■ **About this task**:
Report how many lines below contain the word "predicts", and give only that number.

---*---

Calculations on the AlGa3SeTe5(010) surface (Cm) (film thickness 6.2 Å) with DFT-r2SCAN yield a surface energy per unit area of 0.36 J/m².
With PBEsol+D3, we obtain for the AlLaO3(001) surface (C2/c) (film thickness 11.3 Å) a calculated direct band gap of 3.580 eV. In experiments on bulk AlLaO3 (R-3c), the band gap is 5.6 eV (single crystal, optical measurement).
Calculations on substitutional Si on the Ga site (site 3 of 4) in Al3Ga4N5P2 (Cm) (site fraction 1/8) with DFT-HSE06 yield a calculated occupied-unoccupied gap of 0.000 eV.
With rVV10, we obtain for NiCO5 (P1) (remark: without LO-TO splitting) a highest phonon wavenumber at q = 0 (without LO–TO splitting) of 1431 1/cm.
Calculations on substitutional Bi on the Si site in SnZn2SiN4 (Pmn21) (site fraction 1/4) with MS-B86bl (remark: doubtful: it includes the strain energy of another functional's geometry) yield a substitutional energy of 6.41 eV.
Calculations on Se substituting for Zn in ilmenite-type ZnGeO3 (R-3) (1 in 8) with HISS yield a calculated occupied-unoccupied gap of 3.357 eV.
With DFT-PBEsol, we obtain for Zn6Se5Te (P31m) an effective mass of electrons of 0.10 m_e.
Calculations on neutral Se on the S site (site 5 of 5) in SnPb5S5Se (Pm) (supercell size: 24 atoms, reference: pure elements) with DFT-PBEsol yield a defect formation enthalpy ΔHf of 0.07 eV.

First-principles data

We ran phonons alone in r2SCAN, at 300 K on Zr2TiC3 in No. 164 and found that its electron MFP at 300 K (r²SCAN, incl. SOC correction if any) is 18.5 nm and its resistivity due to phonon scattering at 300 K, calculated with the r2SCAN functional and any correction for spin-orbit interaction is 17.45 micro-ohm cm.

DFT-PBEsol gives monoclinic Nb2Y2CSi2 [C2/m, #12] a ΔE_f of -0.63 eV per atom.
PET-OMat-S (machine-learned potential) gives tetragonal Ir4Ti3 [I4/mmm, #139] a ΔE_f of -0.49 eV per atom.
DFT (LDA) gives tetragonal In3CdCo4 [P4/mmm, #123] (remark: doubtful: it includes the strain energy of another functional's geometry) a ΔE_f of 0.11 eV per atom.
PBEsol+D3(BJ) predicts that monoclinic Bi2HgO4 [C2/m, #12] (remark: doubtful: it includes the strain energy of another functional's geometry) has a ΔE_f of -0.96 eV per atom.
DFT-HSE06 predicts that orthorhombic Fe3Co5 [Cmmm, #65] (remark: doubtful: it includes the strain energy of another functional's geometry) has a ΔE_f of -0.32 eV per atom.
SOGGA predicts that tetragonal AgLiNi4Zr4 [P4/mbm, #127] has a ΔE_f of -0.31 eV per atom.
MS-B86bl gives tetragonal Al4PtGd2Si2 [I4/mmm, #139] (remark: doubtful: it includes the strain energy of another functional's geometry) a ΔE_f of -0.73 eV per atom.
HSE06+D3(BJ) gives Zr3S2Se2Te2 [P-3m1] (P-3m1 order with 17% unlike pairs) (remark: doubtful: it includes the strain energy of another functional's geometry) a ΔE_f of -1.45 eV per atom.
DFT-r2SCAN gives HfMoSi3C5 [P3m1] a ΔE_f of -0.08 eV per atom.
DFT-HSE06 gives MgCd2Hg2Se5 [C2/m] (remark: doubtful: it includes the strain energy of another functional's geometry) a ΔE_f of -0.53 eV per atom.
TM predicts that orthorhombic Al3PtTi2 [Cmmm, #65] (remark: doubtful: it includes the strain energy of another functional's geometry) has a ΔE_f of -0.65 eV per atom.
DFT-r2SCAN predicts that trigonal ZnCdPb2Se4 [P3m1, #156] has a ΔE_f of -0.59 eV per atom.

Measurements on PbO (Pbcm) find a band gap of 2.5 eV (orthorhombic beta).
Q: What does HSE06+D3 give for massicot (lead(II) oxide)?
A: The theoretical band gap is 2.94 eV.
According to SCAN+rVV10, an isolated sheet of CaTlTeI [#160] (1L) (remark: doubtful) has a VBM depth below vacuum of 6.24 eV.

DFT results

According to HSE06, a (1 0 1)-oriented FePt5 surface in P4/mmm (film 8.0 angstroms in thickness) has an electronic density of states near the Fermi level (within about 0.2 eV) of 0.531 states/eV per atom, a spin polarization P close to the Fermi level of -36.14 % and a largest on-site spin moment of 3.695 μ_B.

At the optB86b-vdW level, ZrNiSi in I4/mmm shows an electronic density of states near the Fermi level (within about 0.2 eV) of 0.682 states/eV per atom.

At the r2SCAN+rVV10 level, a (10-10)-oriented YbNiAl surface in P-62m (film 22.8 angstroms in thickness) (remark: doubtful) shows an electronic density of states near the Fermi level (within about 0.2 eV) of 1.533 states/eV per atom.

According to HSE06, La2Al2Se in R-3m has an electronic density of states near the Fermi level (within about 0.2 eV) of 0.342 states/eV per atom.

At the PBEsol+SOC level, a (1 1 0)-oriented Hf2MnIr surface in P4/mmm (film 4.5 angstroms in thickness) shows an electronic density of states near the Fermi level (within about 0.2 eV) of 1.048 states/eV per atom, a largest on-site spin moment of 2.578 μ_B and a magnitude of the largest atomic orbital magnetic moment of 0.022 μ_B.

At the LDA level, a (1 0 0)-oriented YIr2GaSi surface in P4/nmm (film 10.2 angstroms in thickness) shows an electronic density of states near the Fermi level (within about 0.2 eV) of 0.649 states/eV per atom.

---*---

■ **Result**:
5